Obama's Last Chance to Save His Presidency

Obama's Last Chance to Save His Presidency

Even President Obama’s dwindling residue of faithfuls and retainers should not wager on his rewriting the history books in his closing two years. A presidency that began with lofty expectations has devolved into steadily defining them down, at home and abroad. The result has been prolonged paralysis.
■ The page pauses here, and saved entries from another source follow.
DFT results

Calculations on Y3MnAl3Ge2 (P-62m) with r2SCAN yield a net magnetization of 0.25 μB per atom.

With r2SCAN+D3(BJ), we obtain for NpO2F2 (R-3m) a net magnetization of 0.20 μB per atom.

With r2SCAN, we obtain for Fe3Si4(001) (C2/m) (film 8.9 angstroms in thickness) a net magnetization of 0.71 μB per atom.

With HSE06, we obtain for the (001) surface of KRuO4 (I41/a) (12.6 Å film) a net magnetization of 0.17 μB per atom.

With mBEEF, we obtain for As2HfMn4(100) (P4_2/mnm) (film 10.4 angstroms in thickness) a net magnetization of 1.50 μB per atom.

With optB88-vdW, we obtain for CoRh2W(100) (Ama2) (film 8.5 angstroms in thickness) a net magnetization of 0.22 μB per atom.

Calculations on F6OsRb2 (Fm-3m) with HSE06 yield a net magnetization of 0.22 μB per atom.

With PBEsol+SOC, we obtain for a (110) film of NiAl5 (about 8 Å thick, with Co for the outermost Al) a net magnetization of 0.44 μB per atom.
DFT results

PBEsol ΔSCF on r2SCAN geometries gives an O atom (bonded to 2 Ti at 1.94 to 2.00 Å and 2 Hf at 2.54 to 2.56 Å; 1.9 Å into the amorphous HfO2 from the electrode's outer plane) in a stack of sandwich of non-crystalline HfO2 between TiN(001) slabs (oxygen content raised by 5.2 atoms per nm²) (remark: atoms' shifts narrowly missed their lab check; one small model of the interface; the stack has a lower, rebuilt form; the oxide's binding energies are probably too high) an O 1s core-electron binding energy (CEBE) from the Fermi level, with one-line calibration to experiment of 529.58 eV.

{"compound": "Sr3Sc2ZrO9", "space_group": "P-3m1, #164", "method": "DFT (PBEsol)", "enthalpy of formation [eV per atom]": -3.0}
{"compound": "ordered HgSe0.75S0.25", "space_group": "Cc, #9", "method": "r²SCAN+D4", "remark": "doubtful: it includes the strain energy of another functional's geometry", "enthalpy of formation [eV per atom]": -0.2}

First-principles data

Within r²SCAN+rVV10, an isolated slab with 5 metal-atom layers built from bulk ferroelectric Pca21 ZrO₂ in the (111) orientation (polar axis c, with 4 × (O replaced by 2 F) on each face per 46 Å² cell) (remark: not checked against measurements) is found to have a mean bond length of F bound to 1 cation (at the polarization's positive face) of 1.89 Å, a mean Bader charge of F bound to 1 cation (at the polarization's positive face) of -0.65 e, a mean bond length of F bound to 2 cations (at the polarization's positive face) of 2.16 Å, a mean Bader charge of F bound to 2 cations (at the polarization's positive face) of -0.74 e, a mean bond length of F bound to 3 cations (at the polarization's positive face) of 2.24 Å and a mean Bader charge of F bound to 3 cations (at the polarization's positive face) of -0.79 e.
Within r²SCAN+rVV10, an isolated slab with 8 metal-atom layers built from bulk ferroelectric Pca21 HfO₂ in the (110) orientation (polar axis c, with 1 × (O replaced by 2 F) on each face per 36 Å² cell) (remark: not checked against measurements) is found to have a mean bond length of F bound to 1 cation (at the surface) of 1.91 Å, a mean Bader charge of F bound to 1 cation (at the surface) of -0.70 e, a mean bond length of F bound to 2 cations (at the surface) of 2.17 Å, a mean Bader charge of F bound to 2 cations (at the surface) of -0.77 e, a mean bond length of O bound to 3 cations (at the surface) of 2.09 Å and a mean Bader charge of O bound to 3 cations (at the surface) of -1.29 e.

At home, emboldened opponents of the White House are blocking spending on the crumbling physical and intellectual infrastructure necessary to stimulate a limping economy and to sustain U.S. power abroad. And while Obama inherited rather than caused many of the world’s current crises, his habitual complacency and passivity prevent him from mitigating or resolving them. Whatever he tries to do on the international front will be tethered by an unavoidable fact: his second-term team is not nearly as strong as his first, and the best among them are now departing. Most depressingly, the president’s almost pathological pattern of consensus building has hardened into concrete, and the interagency process is all about seeking the lowest common denominator. His priority, as far as possible, appears to be avoiding any kind of action abroad that might detract from his out-of-reach domestic agenda. In this context, it’s easy to see why he resists the kind of bold moves essential to fashioning success internationally. Obama flowers in abstract intellectual discourse, but has been defiantly oblivious to hardheaded strategy—plans on what can be accomplished and how. And strategy is the essence of power.